In the previous blog I argued that God is cross-like love. In this blog I’d like to take this a step further by demonstrating why the cross alone could function as the definitive revelation of God’s true character and by showing how this revelation weaves together everything Jesus was about.

If you want to know the quality of someone’s love for you, measure the depth of their sacrifice for you. Love is not an inner disposition that has no behavioral implications. Love is expressed in action — costly action. On the cross, God went to the furthest extreme possible for us, making the greatest sacrifice possible for us.  Think about it. On the cross, God not only stooped to identify with our humanity, but the all-holy God went to the extreme of stooping to become our sin (2 Cor 5:21) and the God who is perfectly united in loved stooped to become our God-forsaken curse (Gal.3:13). This means that on the cross, God went to the extreme of experiencing his own antithesis, and in doing so, he could not have gone one centimeter further than he did. And the unsurpassable extremity of God’s sacrifice for us – a race of people who could not deserve it less – reveals the unsurpassable perfection of his loving character.

Once you understand the logic inherent in God’s self-revelation on the cross, you can see why it alone can constitute the quintessential revelation of God’s self-sacrificial character. No event in all eternity could more unambiguously disclose the perfection of the other-oriented love that God is. To state it in the form of Anselm’s ontological argument, the cross is that revelation greater than which none other can be conceived.

Because the cross is the quintessential expression of the character of the God that Jesus reveals, it also is the thematic center of Jesus’ life, teachings and actions. From his incarnation to his healing and teaching ministry to his death, resurrection and ascension, Jesus was revealing the cross-like love of God. We can see this very clearly in Jesus’ teaching in the Sermon on the Mount.

“You have heard that it was said, ‘Eye for eye, and tooth for tooth.’ But I tell you, do not resist an evil person. If anyone slaps you on the right cheek, turn to them the other cheek also… I tell you, love your enemies and pray for those who persecute you, that you may be children of your Father in heaven. He causes his sun to rise on the evil and the good, and sends rain on the righteous and the unrighteous. (Matt 5:38-9, 44-5).

Notice that Jesus taught that refusing to retaliate and choosing to instead love and bless our enemies was the precondition for being considered a child of the Father. And the reason is that children of the heavenly Father must reflect his character. The cross reveals that God doesn’t return force for force but instead gives his life out of love for enemies. Therefore, his children must refuse to return force with force and chose instead to love and sacrifice for their enemies. The Apostle Paul made the same point when he said, “Imitate God. Live in love as Christ loved you and gave his life for you” (Eph 5:1-2).

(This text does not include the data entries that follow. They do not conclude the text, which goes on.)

Relaxed structures: LiAgHgSiSe3Te

In LiAgHgSiSe3Te, every Hg atom was replaced by Mg, Zn or Cd. Each began in the structure of LiAgHgSiSe3Te, and the atoms and the lattice relaxed within its symmetry.

LiAgHgSiSe3Te (P1), relaxed in HSE06 (our DFT code):
8
Lattice="-5.9106 -0.0051 0.0258 -0.1009 5.9065 -0.014 2.9521 -2.8592 -6.0497" pbc="T T T"
Ag 1.442 1.684 -6.029
Te 0.119 -0.209 -4.489
Se -3.127 3.198 -4.273
Hg -1.466 1.509 -2.984
Si -4.444 4.41 -2.86
Se -3.164 -0.085 -1.49
Se 0.178 3.133 -1.497
Li -4.644 1.342 -0.023

LiAgHgSiSe3Te (P1), relaxed in optB86b-vdW (VASP):
8
Lattice="-5.9274 0.0027 0.0302 -0.109 5.9539 -0.0304 2.9692 -2.8689 -5.9479" pbc="T T T"
Ag 1.386 1.763 -5.916
Te 0.136 -0.25 -4.503
Se -3.106 3.196 -4.213
Hg -1.366 1.501 -2.925
Si -4.44 4.451 -2.831
Se -3.177 -0.035 -1.446
Se 0.161 3.218 -1.418
Li -4.744 1.344 -0.049

LiAgHgSiSe3Te (P1), relaxed in r2SCAN+SOC (our DFT code):
8
Lattice="-5.9075 -0.0033 0.0241 -0.1026 5.9087 -0.0164 2.9498 -2.8586 -6.0157" pbc="T T T"
Ag 1.428 1.709 -5.995
Te 0.126 -0.212 -4.489
Se -3.121 3.185 -4.249
Hg -1.439 1.499 -2.969
Si -4.439 4.409 -2.846
Se -3.162 -0.076 -1.478
Se 0.164 3.147 -1.474
Li -4.665 1.34 -0.029

LiAgHgSiSe3Te (P1), relaxed in MS0 (VASP):
8
Lattice="-5.9038 -0.0214 0.0286 -0.0845 5.9066 -0.0078 2.944 -2.8573 -5.9844" pbc="T T T"
Ag 1.412 1.652 -5.933
Te 0.115 -0.198 -4.459
Se -3.125 3.171 -4.245
Hg -1.425 1.518 -2.965
Si -4.42 4.4 -2.815
Se -3.141 -0.091 -1.463
Se 0.181 3.146 -1.45
Li -4.631 1.319 -0.019

LiAgHgSiSe3Te (P1), relaxed in HISS+SOC (our DFT code):
8
Lattice="-5.8557 -0.0007 0.0278 -0.1043 5.849 -0.0146 2.9288 -2.8328 -6.0656" pbc="T T T"
Ag 1.438 1.665 -6.049
Te 0.111 -0.197 -4.486
Se -3.092 3.166 -4.27
Hg -1.461 1.497 -2.982
Si -4.406 4.372 -2.871
Se -3.128 -0.077 -1.504
Se 0.173 3.094 -1.517
Li -4.603 1.329 -0.022

LiAgHgSiSe3Te (P1), relaxed in optB88-vdW (CP2K):
8
Lattice="-6.0316 -0.0018 0.0117 -0.1064 6.0443 -0.0164 3.0002 -2.9251 -5.9488" pbc="T T T"
Ag 1.441 1.799 -5.936
Te 0.137 -0.254 -4.501
Se -3.167 3.267 -4.228
Hg -1.456 1.501 -2.914
Si -4.539 4.496 -2.837
Se -3.28 -0.077 -1.441
Se 0.169 3.228 -1.419
Li -4.784 1.389 -0.047

LiAgMgSiSe3Te (P1), relaxed in PBEsol (our DFT code):
8
Lattice="-5.8366 0.0047 0.0352 -0.1094 5.8226 -0.0273 2.9297 -2.8095 -5.9214" pbc="T T T"
Ag 1.446 1.633 -5.928
Te 0.068 -0.141 -4.393
Se -3.047 3.115 -4.211
Si -4.389 4.371 -2.854
Mg -1.515 1.565 -2.813
Se -3.064 -0.063 -1.454
Se 0.174 3.065 -1.479
Li -4.576 1.303 -0.028

LiAgMgSiSe3Te (P1), relaxed in r2SCAN (our DFT code):
8
Lattice="-5.8621 0.0015 0.0228 -0.1066 5.8373 -0.0124 2.9278 -2.8309 -6.0245" pbc="T T T"
Ag 1.453 1.629 -6.027
Te 0.064 -0.144 -4.436
Se -3.068 3.123 -4.258
Mg -1.541 1.556 -2.865
Si -4.418 4.365 -2.899
Se -3.101 -0.079 -1.516
Se 0.17 3.046 -1.531
Li -4.57 1.318 -0.02

LiAgMgSiSe3Te (P1), relaxed in r2SCAN+SOC (our DFT code):
8
Lattice="-5.8628 0.0021 0.0228 -0.1072 5.8376 -0.0126 2.9285 -2.8311 -6.0239" pbc="T T T"
Ag 1.454 1.63 -6.027
Te 0.063 -0.143 -4.436
Se -3.068 3.123 -4.258
Mg -1.542 1.556 -2.865
Si -4.419 4.366 -2.898
Se -3.101 -0.079 -1.515
Se 0.169 3.046 -1.531
Li -4.571 1.318 -0.021

LiAgMgSiSe3Te (P1), relaxed in HISS+SOC (our DFT code):
8
Lattice="-5.8469 0.0033 0.0228 -0.1082 5.8244 -0.0116 2.9211 -2.8263 -6.0184" pbc="T T T"
Ag 1.453 1.617 -6.018
Te 0.065 -0.152 -4.414
Se -3.067 3.131 -4.245
Mg -1.544 1.555 -2.867
Si -4.411 4.358 -2.893
Se -3.1 -0.083 -1.525
Se 0.178 3.038 -1.543
Li -4.551 1.32 -0.02

LiAgZnSiSe3Te (P1), relaxed in PBEsol (our DFT code):
8
Lattice="-5.6093 0.011 0.0588 -0.1116 5.6119 -0.0307 2.8425 -2.7073 -6.1153" pbc="T T T"
Ag 1.42 1.591 -6.109
Te 0.024 -0.08 -4.49
Se -2.862 2.96 -4.266
Zn -1.412 1.484 -2.932
Si -4.208 4.223 -2.919
Se 0.109 2.911 -1.573
Se -2.878 0.026 -1.532
Li -4.438 1.225 -0.009

LiAgZnSiSe3Te (P1), relaxed in r2SCAN (our DFT code):
8
Lattice="-5.6573 0.0042 0.0403 -0.1056 5.649 -0.0132 2.8425 -2.7416 -6.1898" pbc="T T T"
Ag 1.425 1.587 -6.18
Te 0.021 -0.091 -4.515
Se -2.907 2.979 -4.308
Zn -1.452 1.482 -2.972
Si -4.256 4.228 -2.952
Se -2.936 -0.006 -1.584
Se 0.108 2.908 -1.609
Li -4.437 1.255 -0.005

LiAgZnSiSe3Te (P1), relaxed in r2SCAN+SOC (our DFT code):
8
Lattice="-5.6579 0.0051 0.0402 -0.1065 5.6498 -0.0134 2.8431 -2.7422 -6.1885" pbc="T T T"
Ag 1.426 1.588 -6.179
Te 0.021 -0.09 -4.515
Se -2.907 2.98 -4.308
Zn -1.453 1.482 -2.971
Si -4.257 4.229 -2.952
Se -2.936 -0.006 -1.583
Se 0.107 2.908 -1.608
Li -4.438 1.255 -0.006

LiAgZnSiSe3Te (P1), relaxed in HISS+SOC (our DFT code):
8
Lattice="-5.6465 0.0056 0.0387 -0.1068 5.6348 -0.0104 2.836 -2.7385 -6.1863" pbc="T T T"
Ag 1.423 1.57 -6.177
Te 0.023 -0.098 -4.494
Se -2.912 2.983 -4.299
Zn -1.46 1.482 -2.971
Si -4.252 4.218 -2.949
Se -2.94 -0.016 -1.594
Se 0.118 2.898 -1.619
Li -4.414 1.26 -0.003

LiAgZnSiSe3Te (P1), relaxed in optB88-vdW (CP2K):
8
Lattice="-5.7385 0.0049 0.0375 -0.1078 5.7258 -0.0156 2.8805 -2.7767 -6.2029" pbc="T T T"
Te 0.008 -0.105 -4.551
Se -2.938 3.027 -4.338
Zn -1.464 1.508 -2.964
Si -4.32 4.284 -2.971
Se -3.001 0.003 -1.571
Se 0.126 2.94 -1.585
Li -4.512 1.259 -0.012
Ag -1.433 4.407 -0.005

LiAgCdSiSe3Te (P1), relaxed in optB86b-vdW (VASP):
8
Lattice="-5.9051 0.0037 0.0255 -0.1097 5.9118 -0.0285 2.9534 -2.8513 -5.9922" pbc="T T T"
Ag 1.427 1.704 -5.982
Te 0.101 -0.194 -4.489
Se -3.092 3.186 -4.27
Cd -1.475 1.53 -2.897
Si -4.441 4.427 -2.88
Se -3.147 -0.064 -1.458
Se 0.175 3.144 -1.466
Li -4.664 1.341 -0.043

LiAgCdSiSe3Te (P1), relaxed in r2SCAN+SOC (our DFT code):
8
Lattice="-5.907 0.0001 0.018 -0.1061 5.8975 -0.0165 2.9448 -2.8551 -6.0166" pbc="T T T"
Ag 1.443 1.673 -6.011
Te 0.098 -0.181 -4.467
Se -3.118 3.182 -4.277
Cd -1.513 1.535 -2.906
Si -4.451 4.407 -2.885
Se -3.155 -0.096 -1.487
Se 0.179 3.117 -1.496
Li -4.625 1.344 -0.032

LiAgCdSiSe3Te (P1), relaxed in HISS+SOC (our DFT code):
8
Lattice="-5.8758 0.0015 0.0205 -0.1069 5.8656 -0.0144 2.9324 -2.8425 -6.0359" pbc="T T T"
Ag 1.446 1.647 -6.027
Te 0.093 -0.182 -4.455
Se -3.105 3.178 -4.275
Cd -1.517 1.534 -2.917
Si -4.431 4.388 -2.89
Se -3.139 -0.098 -1.505
Se 0.187 3.091 -1.52
Li -4.589 1.338 -0.028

God is not one who says, “Do what I say, not what I do.” If he commands us to refrain from violence and instead love enemies, it’s because his own loving nature leads him to refrain from violence and instead love enemies (the OT violent portraits of God notwithstanding). And this is precisely what the cross reveals about God. God’s children are called to non-violent, enemy-serving, self-sacrificial love because this love alone conforms to the true character of the God who is revealed on the cross.

Everyone eventually imitates the kind of God they envision. So, if we hope to grow into the kind of people who imitate God’s love, revealed on the cross, we must commit to basing our mental picture of God on the cross, which alone is the perfect revelation of God’s true character. To the degree that we embrace less beautiful pictures of God, our lives will fall short of the beauty of self-sacrificial love that Christ calls us to.